Host: Andrew Giancola
Release Date: January 12, 2026
Episode Overview
Andrew Giancola shares the foundational strategies, systems, and mindsets the wealthiest 1% use to teach their children about money. The episode unpacks how to raise financially literate kids who are not just knowledgeable, but who operate like future stewards of wealth. The approach is practical, rooted in financial psychology, and full of real-life tactics—from chore systems to investing—designed to help any family instill generational money skills.
Key Discussion Points & Insights
1. Why Financial Education for Kids is Critical (01:02–03:40)
- It’s a parent’s responsibility to teach kids about money—otherwise the world (often with poor advice) will do it for them.
- Leaving a monetary legacy isn’t enough; without financial education, most inherited money disappears by the third generation ("79% of inherited money is gone by the third generation" [03:22]).
- Teaching money early can drastically alter the trajectory of your child’s life.
- "What you can leave is a financial education which will last them for a lifetime." – Andrew [03:48]
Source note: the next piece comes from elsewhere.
Within ML-r2SCAN, C₅H₄BrNO (No. 33) is found to have a predicted least direct gap slope with log volume of 1.28 eV. Within ML-r2SCAN, RbAg(HF2)2 (I222) is found to have a predicted least direct gap slope with log volume of -0.05 eV. Within ML-r2SCAN+U, SbIrF₆ (No. 163) is found to have a predicted least direct gap slope with log volume of -1.28 eV. SmVTeO6 (P-31c) was studied in ML-r2SCAN+U (remark: 4f levels left out), where its predicted least direct gap slope with log volume equals 0.17 eV. Within ML-r2SCAN+U, Al8V2Cu3O17 (P-1) is found to have a predicted least direct gap slope with log volume of -0.13 eV. CoP₂O₅ (No. 63) was studied in ML-r2SCAN+U, where its predicted least direct gap slope with log volume equals 1.01 eV. SrInAsO (No. 26) was studied in ML-r2SCAN, where its predicted least direct gap slope with log volume equals -2.52 eV. Within ML-r2SCAN+rVV10, Pb₄H₈CdI₂N₈ (No. 14) is found to have a predicted least direct gap slope with log volume of 0.38 eV. Within ML-r2SCAN, BaSrGe (No. 62) is found to have a predicted least direct gap slope with log volume of 1.64 eV. Within ML-r2SCAN, NaCaH₃ (No. 62) is found to have a predicted least direct gap slope with log volume of -0.55 eV. SnTeS (No. 156) was studied in ML-r2SCAN+rVV10, where its predicted least direct gap slope with log volume equals 0.72 eV. Within ML-r2SCAN, Sr4Sm2Cu2O9 (P-4n2) (remark: 4f levels left out) is found to have a predicted least direct gap slope with log volume of -0.56 eV. Within ML-r2SCAN, Na₃Sm(BO₃)₂ (No. 143) (remark: 4f levels left out) is found to have a predicted least direct gap slope with log volume of -5.44 eV. Within ML-r2SCAN+rVV10, C₇I₈CoTe₇ (No. 154) is found to have a predicted least direct gap slope with log volume of 0.51 eV. Within ML-r2SCAN, CsMgBe₃F₉ (No. 188) is found to have a predicted least direct gap slope with log volume of -4.35 eV. LiTi₂(PO₄)₃ (No. 167) was studied in ML-r2SCAN, where its predicted least direct gap slope with log volume equals -2.72 eV. WSeS (No. 160) was studied in ML-r2SCAN+rVV10, where its predicted least direct gap slope with log volume equals -0.04 eV. C8H7MnN3OS2 (P-1) was studied in ML-r2SCAN+rVV10, where its predicted least direct gap slope with log volume equals 1.02 eV. Within ML-r2SCAN+rVV10, C₈H₁₀Mn₂F₄N₄O₂ (No. 14) is found to have a predicted least direct gap slope with log volume of 1.95 eV. Na3CoO2 (C2) was studied in ML-r2SCAN, where its predicted least direct gap slope with log volume equals -1.13 eV. CaInF4 (P1) was studied in ML-r2SCAN, where its predicted least direct gap slope with log volume equals -2.61 eV. Cs₃KSrGdF₁₁ (No. 15) was studied in ML-r2SCAN, where its predicted least direct gap slope with log volume equals 0.10 eV. Ac2Cu2O2SeS (P4mm) was studied in ML-r2SCAN, where its predicted least direct gap slope with log volume equals -1.40 eV. SrZn₃Ti₄O₁₂ (No. 164) was studied in ML-r2SCAN, where its predicted least direct gap slope with log volume equals -1.30 eV. Rb4Ti4OI12 (Cm) was studied in ML-r2SCAN+U+rVV10, where its predicted least direct gap slope with log volume equals 0.39 eV. Within ML-r2SCAN, Li₂Si₃O₇ (No. 11) is found to have a predicted least direct gap slope with log volume of -3.08 eV. Fr2Cu5Si3N2O18 (P-4) was studied in ML-r2SCAN+U, where its predicted least direct gap slope with log volume equals -0.55 eV. Ba₃Sc₂MoO₉ (No. 12) was studied in ML-r2SCAN, where its predicted least direct gap slope with log volume equals 0.46 eV. Nd₂Ni₂Te₂PbSeO₁₅ (No. 195) was studied in ML-r2SCAN+U (remark: 4f levels left out), where its predicted least direct gap slope with log volume equals -1.47 eV. Within ML-r2SCAN+U, Dy₃MnO₆ (No. 148) (remark: 4f levels left out) is found to have a predicted least direct gap slope with log volume of 0.17 eV. Mg₆TaV₂O₁₁ (No. 14) was studied in ML-r2SCAN+U, where its predicted least direct gap slope with log volume equals 1.00 eV. C₁₆H₂₀Cs₂MgN₂O₂₂ (No. 2) was studied in ML-r2SCAN+rVV10, where its predicted least direct gap slope with log volume equals 0.54 eV.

2. Core “1%” Principles for Teaching Kids about Money (14:02–19:20)
Principle 1: Money Is Structured, Not Emotional
- Kids (and adults) need to learn discipline and systems for money, not to operate based on guilt, stress, or impulse.
- "We want to make sure that we are not just collecting random cash and stashing it in specific places. That’s what a lot of kids do." – Andrew [14:40]
Principle 2: Every Dollar Gets a Job
- All income should be purposefully allocated the moment it comes in—no money should “sit around.”
- "When it comes to your kids’ money, we’re gonna teach you how to set this up... so there’s no just extra money floating around." [15:45]
Principle 3: Teach by Doing
- Modeling is more impactful than lecturing—kids learn by observing consistent behaviors.
- "Wealth is how you operate, not what you know." [18:29]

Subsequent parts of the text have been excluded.